**Your goal**
Transcribe word for word the lines below from the line with "r²SCAN run on Rb2CuAs" through the line with "r²SCAN+rVV10 run on elemental", ends included.

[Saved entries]
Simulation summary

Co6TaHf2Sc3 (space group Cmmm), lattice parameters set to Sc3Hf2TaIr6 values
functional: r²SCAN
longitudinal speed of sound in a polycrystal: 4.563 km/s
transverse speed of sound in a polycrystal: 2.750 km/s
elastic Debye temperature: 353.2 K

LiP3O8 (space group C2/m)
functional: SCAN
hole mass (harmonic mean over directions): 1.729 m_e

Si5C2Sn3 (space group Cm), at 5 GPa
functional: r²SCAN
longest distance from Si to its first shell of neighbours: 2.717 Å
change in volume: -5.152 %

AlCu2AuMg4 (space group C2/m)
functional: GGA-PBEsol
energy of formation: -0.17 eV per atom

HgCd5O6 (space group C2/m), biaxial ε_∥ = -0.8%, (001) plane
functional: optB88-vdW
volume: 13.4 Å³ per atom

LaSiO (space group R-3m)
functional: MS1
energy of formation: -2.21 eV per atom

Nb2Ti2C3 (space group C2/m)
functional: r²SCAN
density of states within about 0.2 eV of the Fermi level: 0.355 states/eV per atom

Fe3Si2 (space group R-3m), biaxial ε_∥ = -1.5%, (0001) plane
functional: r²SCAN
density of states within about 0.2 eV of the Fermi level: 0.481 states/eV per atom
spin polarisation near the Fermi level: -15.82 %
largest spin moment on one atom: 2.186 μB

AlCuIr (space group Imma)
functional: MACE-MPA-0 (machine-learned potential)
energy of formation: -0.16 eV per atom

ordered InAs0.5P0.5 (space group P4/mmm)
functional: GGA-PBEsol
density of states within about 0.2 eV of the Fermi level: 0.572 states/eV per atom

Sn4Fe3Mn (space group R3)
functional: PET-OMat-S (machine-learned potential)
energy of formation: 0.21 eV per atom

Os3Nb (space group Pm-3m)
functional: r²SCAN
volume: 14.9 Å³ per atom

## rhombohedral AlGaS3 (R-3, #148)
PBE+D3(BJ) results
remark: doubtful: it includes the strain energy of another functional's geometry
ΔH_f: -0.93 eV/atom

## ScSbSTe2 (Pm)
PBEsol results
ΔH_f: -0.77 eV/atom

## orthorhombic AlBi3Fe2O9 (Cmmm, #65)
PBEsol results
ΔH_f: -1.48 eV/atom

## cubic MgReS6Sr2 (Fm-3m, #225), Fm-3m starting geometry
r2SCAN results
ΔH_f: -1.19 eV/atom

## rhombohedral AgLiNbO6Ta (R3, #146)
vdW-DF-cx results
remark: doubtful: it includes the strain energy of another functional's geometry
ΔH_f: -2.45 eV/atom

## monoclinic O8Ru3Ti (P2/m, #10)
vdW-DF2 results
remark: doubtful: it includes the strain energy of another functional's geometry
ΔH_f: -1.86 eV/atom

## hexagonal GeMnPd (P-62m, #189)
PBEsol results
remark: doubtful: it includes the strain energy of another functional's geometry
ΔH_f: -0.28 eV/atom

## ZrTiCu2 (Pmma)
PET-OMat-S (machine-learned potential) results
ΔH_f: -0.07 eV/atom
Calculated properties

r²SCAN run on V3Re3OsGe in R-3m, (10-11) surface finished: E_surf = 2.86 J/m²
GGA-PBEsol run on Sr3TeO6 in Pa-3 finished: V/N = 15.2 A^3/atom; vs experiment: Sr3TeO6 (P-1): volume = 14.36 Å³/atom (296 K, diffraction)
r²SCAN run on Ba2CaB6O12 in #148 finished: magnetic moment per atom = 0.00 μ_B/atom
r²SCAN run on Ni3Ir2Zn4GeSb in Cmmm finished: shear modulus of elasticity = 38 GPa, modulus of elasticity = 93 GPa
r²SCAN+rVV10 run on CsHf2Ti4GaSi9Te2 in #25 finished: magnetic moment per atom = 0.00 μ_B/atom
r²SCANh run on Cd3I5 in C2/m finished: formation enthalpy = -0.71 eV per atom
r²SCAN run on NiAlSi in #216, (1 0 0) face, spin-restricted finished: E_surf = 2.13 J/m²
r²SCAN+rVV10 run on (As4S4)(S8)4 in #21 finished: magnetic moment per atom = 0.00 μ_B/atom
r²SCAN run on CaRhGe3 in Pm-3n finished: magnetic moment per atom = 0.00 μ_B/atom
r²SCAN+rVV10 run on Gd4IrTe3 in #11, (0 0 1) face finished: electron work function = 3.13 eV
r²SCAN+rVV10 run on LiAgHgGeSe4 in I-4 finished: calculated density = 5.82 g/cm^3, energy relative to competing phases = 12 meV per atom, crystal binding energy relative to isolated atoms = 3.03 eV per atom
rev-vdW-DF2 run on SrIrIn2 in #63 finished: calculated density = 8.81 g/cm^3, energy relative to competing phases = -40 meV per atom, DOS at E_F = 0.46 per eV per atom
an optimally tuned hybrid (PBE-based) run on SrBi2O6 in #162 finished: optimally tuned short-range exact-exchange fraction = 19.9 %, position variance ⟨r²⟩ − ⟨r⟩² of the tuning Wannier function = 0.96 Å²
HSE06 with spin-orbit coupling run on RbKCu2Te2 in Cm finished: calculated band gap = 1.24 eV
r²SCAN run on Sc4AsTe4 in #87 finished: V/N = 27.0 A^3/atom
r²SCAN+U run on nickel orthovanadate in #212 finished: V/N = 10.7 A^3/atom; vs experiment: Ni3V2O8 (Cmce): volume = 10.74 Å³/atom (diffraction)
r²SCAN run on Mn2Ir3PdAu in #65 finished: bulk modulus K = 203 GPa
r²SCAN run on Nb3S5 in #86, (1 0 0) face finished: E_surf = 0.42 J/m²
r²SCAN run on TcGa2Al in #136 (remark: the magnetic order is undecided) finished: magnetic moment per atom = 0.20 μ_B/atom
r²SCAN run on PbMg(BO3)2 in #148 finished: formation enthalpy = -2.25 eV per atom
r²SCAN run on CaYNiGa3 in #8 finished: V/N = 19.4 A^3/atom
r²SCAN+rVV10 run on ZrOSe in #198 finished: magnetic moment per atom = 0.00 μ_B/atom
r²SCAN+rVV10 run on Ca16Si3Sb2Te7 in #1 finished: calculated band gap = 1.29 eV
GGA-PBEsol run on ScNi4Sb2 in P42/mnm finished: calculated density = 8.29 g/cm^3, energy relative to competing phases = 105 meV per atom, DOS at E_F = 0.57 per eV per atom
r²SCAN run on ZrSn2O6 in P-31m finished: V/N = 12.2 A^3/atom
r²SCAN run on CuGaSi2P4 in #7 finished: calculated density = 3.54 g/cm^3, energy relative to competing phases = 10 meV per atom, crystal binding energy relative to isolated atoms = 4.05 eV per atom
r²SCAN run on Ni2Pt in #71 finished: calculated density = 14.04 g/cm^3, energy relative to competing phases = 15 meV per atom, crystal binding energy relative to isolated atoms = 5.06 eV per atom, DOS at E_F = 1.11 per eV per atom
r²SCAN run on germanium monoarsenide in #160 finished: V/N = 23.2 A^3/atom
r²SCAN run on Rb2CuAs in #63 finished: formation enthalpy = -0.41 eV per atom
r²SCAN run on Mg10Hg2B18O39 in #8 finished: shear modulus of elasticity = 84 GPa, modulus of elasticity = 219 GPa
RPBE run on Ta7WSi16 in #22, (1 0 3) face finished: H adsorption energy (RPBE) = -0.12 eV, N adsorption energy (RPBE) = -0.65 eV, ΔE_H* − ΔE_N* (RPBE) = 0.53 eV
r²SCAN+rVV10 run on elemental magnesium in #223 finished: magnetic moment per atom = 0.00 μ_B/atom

==

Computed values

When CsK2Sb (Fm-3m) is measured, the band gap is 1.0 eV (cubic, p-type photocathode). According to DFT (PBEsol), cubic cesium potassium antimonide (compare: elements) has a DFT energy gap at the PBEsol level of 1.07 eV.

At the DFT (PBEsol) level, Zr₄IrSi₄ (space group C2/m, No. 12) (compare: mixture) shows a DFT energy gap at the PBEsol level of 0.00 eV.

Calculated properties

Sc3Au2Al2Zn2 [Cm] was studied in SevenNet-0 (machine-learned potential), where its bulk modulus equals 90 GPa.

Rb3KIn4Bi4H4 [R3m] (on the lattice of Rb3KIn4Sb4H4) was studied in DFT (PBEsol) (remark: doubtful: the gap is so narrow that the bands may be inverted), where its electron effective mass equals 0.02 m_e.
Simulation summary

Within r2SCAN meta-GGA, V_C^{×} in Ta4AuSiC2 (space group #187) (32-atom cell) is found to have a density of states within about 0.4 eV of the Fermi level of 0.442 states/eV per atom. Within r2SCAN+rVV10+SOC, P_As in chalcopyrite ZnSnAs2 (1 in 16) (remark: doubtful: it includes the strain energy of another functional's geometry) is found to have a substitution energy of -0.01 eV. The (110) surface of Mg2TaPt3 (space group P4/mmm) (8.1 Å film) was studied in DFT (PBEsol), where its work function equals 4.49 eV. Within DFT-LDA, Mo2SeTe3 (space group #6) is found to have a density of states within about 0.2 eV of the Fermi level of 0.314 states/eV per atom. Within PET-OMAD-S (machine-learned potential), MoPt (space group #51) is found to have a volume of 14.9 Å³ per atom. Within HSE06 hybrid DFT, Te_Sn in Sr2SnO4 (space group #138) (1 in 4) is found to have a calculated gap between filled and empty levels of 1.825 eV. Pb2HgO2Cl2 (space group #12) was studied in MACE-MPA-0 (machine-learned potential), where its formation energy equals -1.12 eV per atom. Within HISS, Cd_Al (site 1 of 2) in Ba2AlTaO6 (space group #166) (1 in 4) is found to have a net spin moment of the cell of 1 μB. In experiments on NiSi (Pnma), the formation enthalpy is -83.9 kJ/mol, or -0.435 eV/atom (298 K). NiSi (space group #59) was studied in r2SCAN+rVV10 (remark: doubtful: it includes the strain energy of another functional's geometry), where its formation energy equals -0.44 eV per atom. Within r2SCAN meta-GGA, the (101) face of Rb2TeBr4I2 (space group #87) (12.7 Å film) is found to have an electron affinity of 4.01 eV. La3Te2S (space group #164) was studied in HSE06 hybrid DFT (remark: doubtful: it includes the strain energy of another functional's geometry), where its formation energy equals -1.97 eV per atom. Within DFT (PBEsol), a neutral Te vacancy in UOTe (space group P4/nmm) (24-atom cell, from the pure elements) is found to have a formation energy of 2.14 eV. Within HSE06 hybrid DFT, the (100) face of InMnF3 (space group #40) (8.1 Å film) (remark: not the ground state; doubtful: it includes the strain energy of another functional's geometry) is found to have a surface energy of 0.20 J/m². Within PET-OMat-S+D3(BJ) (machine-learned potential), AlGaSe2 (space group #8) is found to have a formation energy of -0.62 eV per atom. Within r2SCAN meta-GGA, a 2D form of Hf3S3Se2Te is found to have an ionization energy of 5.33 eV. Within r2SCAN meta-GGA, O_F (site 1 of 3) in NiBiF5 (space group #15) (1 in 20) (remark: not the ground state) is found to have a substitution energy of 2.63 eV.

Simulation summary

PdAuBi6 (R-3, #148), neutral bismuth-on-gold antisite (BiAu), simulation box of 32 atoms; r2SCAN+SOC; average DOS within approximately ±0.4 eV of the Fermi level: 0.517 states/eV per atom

**Task output**
r²SCAN run on Rb2CuAs in #63 finished: formation enthalpy = -0.41 eV per atom
r²SCAN run on Mg10Hg2B18O39 in #8 finished: shear modulus of elasticity = 84 GPa, modulus of elasticity = 219 GPa
RPBE run on Ta7WSi16 in #22, (1 0 3) face finished: H adsorption energy (RPBE) = -0.12 eV, N adsorption energy (RPBE) = -0.65 eV, ΔE_H* − ΔE_N* (RPBE) = 0.53 eV
r²SCAN+rVV10 run on elemental magnesium in #223 finished: magnetic moment per atom = 0.00 μ_B/atom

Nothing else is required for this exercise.